_WHAT TO PRODUCE_: Set down a precise copy of the whole listing.

_DATASET CONTENT_:
▶

were 17 and 31% too shallow, DD-PBE0's 36 and 13% too deep, and HISS's within 15%. HSE06's gap of amorphous InGaZnO₄ is 21% under measured ones, and DD-PBE0's and HISS's are 8 to 9% over.", "hops": "We found no measured barrier or rate that is known to be this defect's, so these values are unchecked. Models of films' anneals and transistors' drift that were built on like calculations have missed their tests against measurements."}, "density_g/cm³": 6.03, "sites": "28 in 7 cells, each chosen at random, apart from its cell's others", "of_which_are_in_a_lower_form_of_their_cell,_to_which_the_defect_led,_and_needn't_be_typical": 3, "mean_gap_eV": {"r²SCAN": 1.2, "HSE06": 2.3, "DD-PBE0": 3.14, "HISS": 3.22, "HSE06, relaxed": 2.36}, "sites_that_trap_no_further_electrons_in_r²SCAN,_which_alone_searched_them": 1, "other_sites_by_their_stable_charge_at_the_conduction_edge,_before_any_hop": {"r²SCAN": {"+2": 23, "0": 4}, "HSE06": {"+2": 21, "0": 6}, "DD-PBE0": {"0": 14, "+2": 13}, "HISS": {"+2": 17, "0": 10}, "HSE06, relaxed": {"+2": 21, "0": 6}}, "sites_whose_lowest_way_out_found_in_r²SCAN_is_to_ionise,_by_charge": {"0": 27}, "the level (+2/0) from the conduction edge, in eV": {"sites": 27, "mean": {"r²SCAN": 0.5, "HSE06": 0.31, "DD-PBE0": -0.04, "HISS": 0.02, "HSE06, relaxed": 0.28}, "standard_deviation": {"r²SCAN": 0.39, "HSE06": 0.4, "DD-PBE0": 0.4, "HISS": 0.44, "HSE06, relaxed": 0.39}, "least": {"r²SCAN": -0.24, "HSE06": -0.49, "DD-PBE0": -0.86, "HISS": -0.94, "HSE06, relaxed": -0.51}, "most": {"r²SCAN": 1.16, "HSE06": 1.0, "DD-PBE0": 0.65, "HISS": 0.78, "HSE06, relaxed": 0.97}, "HSE06's_mean_by_the_metals": {"In2Zn2": "0.73 at 3 sites", "InGaZn": "0.36 at 5 sites"}, "note": "It leaves out the 1 at which r²SCAN traps nothing, and so is probably too deep for the film as a whole. At 5 of those 27 sites it rests on a form that is shallow in r²SCAN, with a filled level over the conduction edge or within 0.3 eV of it, and half or more of such forms ionised in a larger cell."}, "the level (+2/0) from the conduction edge once each charge has made the most downhill of its lowest few hops, if any, in eV": {"sites": 23, "mean": {"r²SCAN": 0.61, "HSE06": 0.44, "DD-PBE0": 0.09, "HISS": 0.16, "HSE06, relaxed": 0.41}, "standard_deviation": {"r²SCAN": 0.38, "HSE06": 0.39, "DD-PBE0": 0.4, "HISS": 0.43, "HSE06, relaxed": 0.39}, "least": {"r²SCAN": -0.08, "HSE06": -0.34, 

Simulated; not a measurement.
{"formula": "La3Ir7Zn2", "space_group": "R-3m", "property": "electric field gradients and quadrupole couplings", "method": {"name": "r²SCAN", "program": "our DFT code", "known_error": "In our tests on 74 crystals, 83 quadrupole couplings of various elements lay typically 10% from the measured ones, and within 25% four times in five, though small ones can be far off."}, "notes": ["The gradients are for atoms at rest. Vzz is the tensor's principal value of largest size. A coupling is the size of eQVzz/h, for the isotope's tabulated quadrupole moment Q (Stone, IAEA, INDC(NDS)-0833, 2021). A site's number counts its element's sites in the structure's order. The gradients are calculated with harder PAW data than usual, which can change the gradients at elements other than Ir by about a tenth.", "Spin–orbit coupling is left out, which can move the gradients at and beside Ir. In our tests it moved some heavy elements' by next to nothing, and Bi's in Bi₂Se₃ by over half."], "caution": "Some of these results are doubtful; see the notes after them.", "values": {"sites": {"La1": {"Vzz_1e21_V_per_m2": 10.2, "asymmetry": 0.0, "isotope": "139La", "quadrupole_coupling_size_MHz": 50.9, "highest_NQR_line_MHz": 10.9}, "La2": {"Vzz_1e21_V_per_m2": -0.49, "asymmetry": 0.0, "isotope": "139La", "quadrupole_coupling_size_MHz": 2.45, "highest_NQR_line_MHz": 0.526}, "Zn": {"Vzz_1e21_V_per_m2": -8.46, "asymmetry": 0.0, "isotope": "67Zn", "quadrupole_coupling_size_MHz": 25.0, "highest_NQR_line_MHz": 7.49}}}, "structure": {"cell": {"a": 5.48, "c": 25.194}, "sites": [["La", "3a", 0, 0, 0], ["La", "6c", 0, 0, 0.1399], ["Ir", "3b", 0, 0, 0.5], ["Ir", "18h", 0.1643, 0.8357, 0.2517], ["Zn", "6c", 0, 0, 0.3349]], "relaxed_in": "r²SCAN", "starting_structure": "a calculated one from the Alexandria database"}, "ground_state": {"method": "r²SCAN", "program": "our DFT code", "energy_above_hull_meV_per_atom": 0, "magnetic_order": "none"}, "notes_on_the_results": {"notes": ["By Löwdin's projections, Ir1's d orbitals hold 7.89 electrons, and dxy + dx²−y² − (dxz + dyz)/2 − dz² is +0.32, with z along the axis of Vzz; Ir2's d orbitals hold 8.10 electrons, and dxy + dx²−y² − (dxz + dyz)/2 − dz² is +0.24, with z along the axis of Vzz. These counts move charge from anions to cations, so they compare only between sites with like neighbours, and to about 0.03 electron. A positive imbalance makes Vzz more positive, but uneven p orbitals, which aren't counted, often outweigh it.", "The gradient at Ir1 and Ir2 is less sure than the known error says. In our repeats of gradients over 0.3 × 10²¹ V/m² that passed our other checks, our DFT code's and VASP's sizes differed by over a quarter at 17 of 48 sites of Ni and 12 of 44 of Ir, against 4% of all others.", "At La1, La2 and Zn, a coarser mesh of k-points may change the gradient by up to a quarter, or by 0.04 × 10²¹ V/m² where it is small."]}, "run_times": {"this_property": ["Our DFT code, r²SCAN single point with electric field gradients (12 atoms, 864 k-points, 800 eV cutoff): 59 s on 16 vCPUs (AMD EPYC).", "Our DFT code, r²SCAN single point with electric field gradients (12 atoms, 500 k-points, 800 eV cutoff): 2.4 min on 4 vCPUs (AMD EPYC).", "Our DFT code, r²SCAN single point (12 atoms, 500 k-points): 41 s on 4 vCPUs (AMD EPYC).", "Together these used 28 vCPU-minutes."]}}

◀

_SOLUTION_:
were 17 and 31% too shallow, DD-PBE0's 36 and 13% too deep, and HISS's within 15%. HSE06's gap of amorphous InGaZnO₄ is 21% under measured ones, and DD-PBE0's and HISS's are 8 to 9% over.", "hops": "We found no measured barrier or rate that is known to be this defect's, so these values are unchecked. Models of films' anneals and transistors' drift that were built on like calculations have missed their tests against measurements."}, "density_g/cm³": 6.03, "sites": "28 in 7 cells, each chosen at random, apart from its cell's others", "of_which_are_in_a_lower_form_of_their_cell,_to_which_the_defect_led,_and_needn't_be_typical": 3, "mean_gap_eV": {"r²SCAN": 1.2, "HSE06": 2.3, "DD-PBE0": 3.14, "HISS": 3.22, "HSE06, relaxed": 2.36}, "sites_that_trap_no_further_electrons_in_r²SCAN,_which_alone_searched_them": 1, "other_sites_by_their_stable_charge_at_the_conduction_edge,_before_any_hop": {"r²SCAN": {"+2": 23, "0": 4}, "HSE06": {"+2": 21, "0": 6}, "DD-PBE0": {"0": 14, "+2": 13}, "HISS": {"+2": 17, "0": 10}, "HSE06, relaxed": {"+2": 21, "0": 6}}, "sites_whose_lowest_way_out_found_in_r²SCAN_is_to_ionise,_by_charge": {"0": 27}, "the level (+2/0) from the conduction edge, in eV": {"sites": 27, "mean": {"r²SCAN": 0.5, "HSE06": 0.31, "DD-PBE0": -0.04, "HISS": 0.02, "HSE06, relaxed": 0.28}, "standard_deviation": {"r²SCAN": 0.39, "HSE06": 0.4, "DD-PBE0": 0.4, "HISS": 0.44, "HSE06, relaxed": 0.39}, "least": {"r²SCAN": -0.24, "HSE06": -0.49, "DD-PBE0": -0.86, "HISS": -0.94, "HSE06, relaxed": -0.51}, "most": {"r²SCAN": 1.16, "HSE06": 1.0, "DD-PBE0": 0.65, "HISS": 0.78, "HSE06, relaxed": 0.97}, "HSE06's_mean_by_the_metals": {"In2Zn2": "0.73 at 3 sites", "InGaZn": "0.36 at 5 sites"}, "note": "It leaves out the 1 at which r²SCAN traps nothing, and so is probably too deep for the film as a whole. At 5 of those 27 sites it rests on a form that is shallow in r²SCAN, with a filled level over the conduction edge or within 0.3 eV of it, and half or more of such forms ionised in a larger cell."}, "the level (+2/0) from the conduction edge once each charge has made the most downhill of its lowest few hops, if any, in eV": {"sites": 23, "mean": {"r²SCAN": 0.61, "HSE06": 0.44, "DD-PBE0": 0.09, "HISS": 0.16, "HSE06, relaxed": 0.41}, "standard_deviation": {"r²SCAN": 0.38, "HSE06": 0.39, "DD-PBE0": 0.4, "HISS": 0.43, "HSE06, relaxed": 0.39}, "least": {"r²SCAN": -0.08, "HSE06": -0.34, 

Simulated; not a measurement.
{"formula": "La3Ir7Zn2", "space_group": "R-3m", "property": "electric field gradients and quadrupole couplings", "method": {"name": "r²SCAN", "program": "our DFT code", "known_error": "In our tests on 74 crystals, 83 quadrupole couplings of various elements lay typically 10% from the measured ones, and within 25% four times in five, though small ones can be far off."}, "notes": ["The gradients are for atoms at rest. Vzz is the tensor's principal value of largest size. A coupling is the size of eQVzz/h, for the isotope's tabulated quadrupole moment Q (Stone, IAEA, INDC(NDS)-0833, 2021). A site's number counts its element's sites in the structure's order. The gradients are calculated with harder PAW data than usual, which can change the gradients at elements other than Ir by about a tenth.", "Spin–orbit coupling is left out, which can move the gradients at and beside Ir. In our tests it moved some heavy elements' by next to nothing, and Bi's in Bi₂Se₃ by over half."], "caution": "Some of these results are doubtful; see the notes after them.", "values": {"sites": {"La1": {"Vzz_1e21_V_per_m2": 10.2, "asymmetry": 0.0, "isotope": "139La", "quadrupole_coupling_size_MHz": 50.9, "highest_NQR_line_MHz": 10.9}, "La2": {"Vzz_1e21_V_per_m2": -0.49, "asymmetry": 0.0, "isotope": "139La", "quadrupole_coupling_size_MHz": 2.45, "highest_NQR_line_MHz": 0.526}, "Zn": {"Vzz_1e21_V_per_m2": -8.46, "asymmetry": 0.0, "isotope": "67Zn", "quadrupole_coupling_size_MHz": 25.0, "highest_NQR_line_MHz": 7.49}}}, "structure": {"cell": {"a": 5.48, "c": 25.194}, "sites": [["La", "3a", 0, 0, 0], ["La", "6c", 0, 0, 0.1399], ["Ir", "3b", 0, 0, 0.5], ["Ir", "18h", 0.1643, 0.8357, 0.2517], ["Zn", "6c", 0, 0, 0.3349]], "relaxed_in": "r²SCAN", "starting_structure": "a calculated one from the Alexandria database"}, "ground_state": {"method": "r²SCAN", "program": "our DFT code", "energy_above_hull_meV_per_atom": 0, "magnetic_order": "none"}, "notes_on_the_results": {"notes": ["By Löwdin's projections, Ir1's d orbitals hold 7.89 electrons, and dxy + dx²−y² − (dxz + dyz)/2 − dz² is +0.32, with z along the axis of Vzz; Ir2's d orbitals hold 8.10 electrons, and dxy + dx²−y² − (dxz + dyz)/2 − dz² is +0.24, with z along the axis of Vzz. These counts move charge from anions to cations, so they compare only between sites with like neighbours, and to about 0.03 electron. A positive imbalance makes Vzz more positive, but uneven p orbitals, which aren't counted, often outweigh it.", "The gradient at Ir1 and Ir2 is less sure than the known error says. In our repeats of gradients over 0.3 × 10²¹ V/m² that passed our other checks, our DFT code's and VASP's sizes differed by over a quarter at 17 of 48 sites of Ni and 12 of 44 of Ir, against 4% of all others.", "At La1, La2 and Zn, a coarser mesh of k-points may change the gradient by up to a quarter, or by 0.04 × 10²¹ V/m² where it is small."]}, "run_times": {"this_property": ["Our DFT code, r²SCAN single point with electric field gradients (12 atoms, 864 k-points, 800 eV cutoff): 59 s on 16 vCPUs (AMD EPYC).", "Our DFT code, r²SCAN single point with electric field gradients (12 atoms, 500 k-points, 800 eV cutoff): 2.4 min on 4 vCPUs (AMD EPYC).", "Our DFT code, r²SCAN single point (12 atoms, 500 k-points): 41 s on 4 vCPUs (AMD EPYC).", "Together these used 28 vCPU-minutes."]}}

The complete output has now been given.